*WHAT IS REQUIRED:* According to the email about rcuref, which function contains the cmpxchg() loop that the change would get rid of?

On 2024-12-18 16:44:27 [+0100], To Steffen Klassert wrote:
> time (your current get_cpu() -> put_cpu() span) you could do something
> like

While at, may I promote rcuref? This would get rid of your cmpxchg()
loop that you have otherwise in refcount_inc_not_zero(). In case you
have performance test:

diff --git a/include/net/xfrm.h b/include/net/xfrm.h
index 32c09e85a64ce..eb152ebc0832c 100644
--- a/include/net/xfrm.h
+++ b/include/net/xfrm.h
@@ -14,7 +14,7 @@
 #include <linux/mutex.h>
 #include <linux/audit.h>
 #include <linux/slab.h>
-#include <linux/refcount.h>
+#include <linux/rcuref.h>
 #include <linux/sockptr.h>
 
 #include <net/sock.h>
@@ -188,7 +188,7 @@ struct xfrm_state {
 	struct hlist_node	state_cache;
 	struct hlist_node	state_cache_input;
 
-	refcount_t		refcnt;
+	rcuref_t		ref;
 	spinlock_t		lock;
 
 	u32			pcpu_num;
@@ -857,24 +857,24 @@ void __xfrm_state_destroy(struct xfrm_state *, bool);
 
 static inline void __xfrm_state_put(struct xfrm_state *x)

*DATA PROVIDED:*
Computed values

tetragonal Ba2Au4Ge3Sb in P-4m2, #115 was studied in r2SCAN, where its interband ε2 at 0.5 eV equals 69, its interband ε2 at 0.75 eV equals 39, its interband ε2 at 1 eV equals 28, its interband ε2 at 1.25 eV equals 18, its interband ε2 at 1.5 eV equals 15 and its interband ε2 at 2 eV equals 12.

hexagonal LuRhSn in P-62m, #189 was studied in r2SCAN, where its interband ε2 at 0.5 eV equals 48, its interband ε2 at 0.75 eV equals 26, its interband ε2 at 1 eV equals 15, its interband ε2 at 1.25 eV equals 16, its interband ε2 at 1.5 eV equals 17 and its interband ε2 at 2 eV equals 12.

Within r2SCAN, tetragonal Rh4PdIn5 in P4/mmm, #123 is found to have an interband ε2 at 0.5 eV of 68, an interband ε2 at 0.75 eV of 34, an interband ε2 at 1 eV of 20, an interband ε2 at 1.25 eV of 15, an interband ε2 at 1.5 eV of 13 and an interband ε2 at 2 eV of 12.

CaMgAuAl in Amm2 was studied in r2SCAN, where its interband ε2 at 3 eV equals 12 and its interband ε2 at 5 eV equals 3.8.

Within r2SCAN, tetragonal ScIr5P in P4/mmm, #123 is found to have an interband ε2 at 0.5 eV of 60, an interband ε2 at 0.75 eV of 52, an interband ε2 at 1 eV of 52, an interband ε2 at 1.25 eV of 32, an interband ε2 at 1.5 eV of 30 and an interband ε2 at 2 eV of 20.

Within r2SCAN, tetragonal La2NiZnC in P4/mmm, #123 is found to have an interband ε2 at 3 eV of 7.1 and an interband ε2 at 5 eV of 5.4.

tetragonal LaRuPdSi2 in I-4m2, #119 was studied in r2SCAN, where its interband ε2 at 3 eV equals 10 and its interband ε2 at 5 eV equals 7.7.

monoclinic VNi4Zn in C2/m, #12 was studied in r2SCAN, where its interband ε2 at 3 eV equals 13 and its interband ε2 at 5 eV equals 7.3.

Within r2SCAN, orthorhombic TiRuRhIr in Pmmm, #47 is found to have an interband ε2 at 0.5 eV of 65, an interband ε2 at 0.75 eV of 45, an interband ε2 at 1 eV of 44, an interband ε2 at 1.25 eV of 43, an interband ε2 at 1.5 eV of 32 and an interband ε2 at 2 eV of 37.

Within r2SCAN, antiperovskite Ca3AuN is found to have an interband ε2 at 0.5 eV of 68, an interband ε2 at 0.75 eV of 16, an interband ε2 at 1 eV of 6.3, an interband ε2 at 1.25 eV of 3.8, an interband ε2 at 1.5 eV of 3.2 and an interband ε2 at 2 eV of 2.1.

rhombohedral FeRh2Pd in R-3m, #166 was studied in r2SCAN, where its interband ε2 at 3 eV equals 14 and its interband ε2 at 5 eV equals 5.3.

Ti4RhIr2 in R-3m was studied in r2SCAN, where its interband ε2 at 0.5 eV equals 26, its interband ε2 at 0.75 eV equals 30, its interband ε2 at 1 eV equals 28, its interband ε2 at 1.25 eV equals 26, its interband ε2 at 1.5 eV equals 26 and its interband ε2 at 2 eV equals 20.

tetragonal AgTeSe2 in I4/mmm, #139 was studied in r2SCAN, where its interband ε2 at 0.5 eV equals 107, its interband ε2 at 0.75 eV equals 71, its interband ε2 at 1 eV equals 33, its interband ε2 at 1.25 eV equals 16, its interband ε2 at 1.5 eV equals 8.3 and its interband ε2 at 2 eV equals 3.7.

Within r2SCAN, tetragonal CrPd5Au2 in I4/mmm, #139 is found to have an interband ε2 at 0.5 eV of 73, an interband ε2 at 0.75 eV of 45, an interband ε2 at 1 eV of 37, an interband ε2 at 1.25 eV of 30, an interband ε2 at 1.5 eV of 21 and an interband ε2 at 2 eV of 14.

tetragonal MgCu4P3 in P4/mmm, #123 was studied in r2SCAN, where its interband ε2 at 0.5 eV equals 35, its interband ε2 at 0.75 eV equals 22, its interband ε2 at 1 eV equals 7.0, its interband ε2 at 1.25 eV equals 6.5, its interband ε2 at 1.5 eV equals 5.2 and its interband ε2 at 2 eV equals 11.

tetragonal Zr2MnGa in P4/mmm, #123 was studied in r2SCAN, where its interband ε2 at 3 eV equals 15 and its interband ε2 at 5 eV equals 8.7.

Within r2SCAN, monoclinic CaNiCu in Cm, #8 is found to have an interband ε2 at 3 eV of 8.6 and an interband ε2 at 5 eV of 4.4.

Ca2Cu6Ge5 in I4/mmm was studied in r2SCAN, where its interband ε2 at 3 eV equals 9.7 and its interband ε2 at 5 eV equals 7.6.

hexagonal Zr4C2SbTe in P-6m2, #187 was studied in r2SCAN, where its interband ε2 at 3 eV equals 11 and its interband ε2 at 5 eV equals 11.

Within r2SCAN, rhombohedral Ca4PuH10 in R-3m, #166 is found to have an interband ε2 at 0.5 eV of 1.9, an interband ε2 at 0.75 eV of 2.0, an interband ε2 at 1 eV of 1.7, an interband ε2 at 1.25 eV of 3.4, an interband ε2 at 1.5 eV of 3.5 and an interband ε2 at 2 eV of 1.9.

La2AgIn in Fm-3m was studied in r2SCAN, where its interband ε2 at 0.5 eV equals 32, its interband ε2 at 0.75 eV equals 61, its interband ε2 at 1 eV equals 37, its interband ε2 at 1.25 eV equals 27, its interband ε2 at 1.5 eV equals 23 and its interband ε2 at 2 eV equals 18.

Within r2SCAN, cubic BaAgAu4 in F-43m, #216 is found to have an interband ε2 at 3 eV of 8.2 and an interband ε2 at 5 eV of 4.1.

Within r²SCAN+rVV10, monoclinic Ca5Au2Sb5 in C2/m, #12 is found to have an interband ε2 at 0.5 eV of 5.1, an interband ε2 at 0.75 eV of 7.8, an interband ε2 at 1 eV of 12, an interband ε2 at 1.25 eV of 17, an interband ε2 at 1.5 eV of 17 and an interband ε2 at 2 eV of 13.

tetragonal YRuRhP2 in I-4m2, #119 was studied in r2SCAN, where its interband ε2 at 3 eV equals 13 and its interband ε2 at 5 eV equals 10.

tetragonal La2IrPd3Ga4 in P-4m2, #115 was studied in r2SCAN, where its interband ε2 at 0.5 eV equals 78, its interband ε2 at 0.75 eV equals 52, its interband ε2 at 1 eV equals 43, its interband ε2 at 1.25 eV equals 27, its interband ε2 at 1.5 eV equals 19 and its interband ε2 at 2 eV equals 16.

Within r2SCAN, orthorhombic La2Ga3Ge4 in Cmce, #64 is found to have an interband ε2 at 0.5 eV of 46, an interband ε2 at 0.75 eV of 58, an interband ε2 at 1 eV of 62, an interband ε2 at 1.25 eV of 55, an interband ε2 at 1.5 eV of 46 and an interband ε2 at 2 eV of 33.

Within r2SCAN, cubic HfZrMoPd in F-43m, #216 is found to have an interband ε2 at 3 eV of 13 and an interband ε2 at 5 eV of 8.7.

orthorhombic Sn2GeTe3 in Immm, #71 was studied in r²SCAN+rVV10, where its interband ε2 at 0.5 eV equals 19, its interband ε2 at 0.75 eV equals 43, its interband ε2 at 1 eV equals 64, its interband ε2 at 1.25 eV equals 66, its interband ε2 at 1.5 eV equals 91 and its interband ε2 at 2 eV equals 35.

Within r2SCAN, tetragonal Sc5RuPt4 in P4/mmm, #123 is found to have an interband ε2 at 3 eV of 6.5 and an interband ε2 at 5 eV of 18.

La2Pd4As3Te in P-4m2 was studied in r2SCAN, where its interband ε2 at 3 eV equals 10 and its interband ε2 at 5 eV equals 8.7.

Pd5Zn2Sb in Fmm2 was studied in r2SCAN, where its interband ε2 at 3 eV equals 10 and its interband ε2 at 5 eV equals 6.3.

tetragonal LaMgAu2Ga in I-4m2, #119 was studied in r2SCAN, where its interband ε2 at 3 eV equals 11 and its interband ε2 at 5 eV equals 5.9.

Computed values

Task: estimate the r²SCAN+rVV10 result for wurtzite GaN with B on 16.7% of the cation sites ((0001) film at -1% biaxial strain, one quasi-random Ga40B8N48 cell, single domain) (remark: not checked against measurements; functionals disagree widely).
Answer: e33 -0.04 C m⁻²

Task: estimate the DFT (PBEsol) result for the polar Pca2₁ phase of ZrO2 with 6.25 cat.% Y and compensating vacancies on 1.56% of O sites (stress-free, one quasi-random Zr30Y2O63 cell, single domain, axis 1 the long one and 3 along the polarization as counted from fluorite) (remark: not checked against measurements).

*ANSWER SECTION:* refcount_inc_not_zero()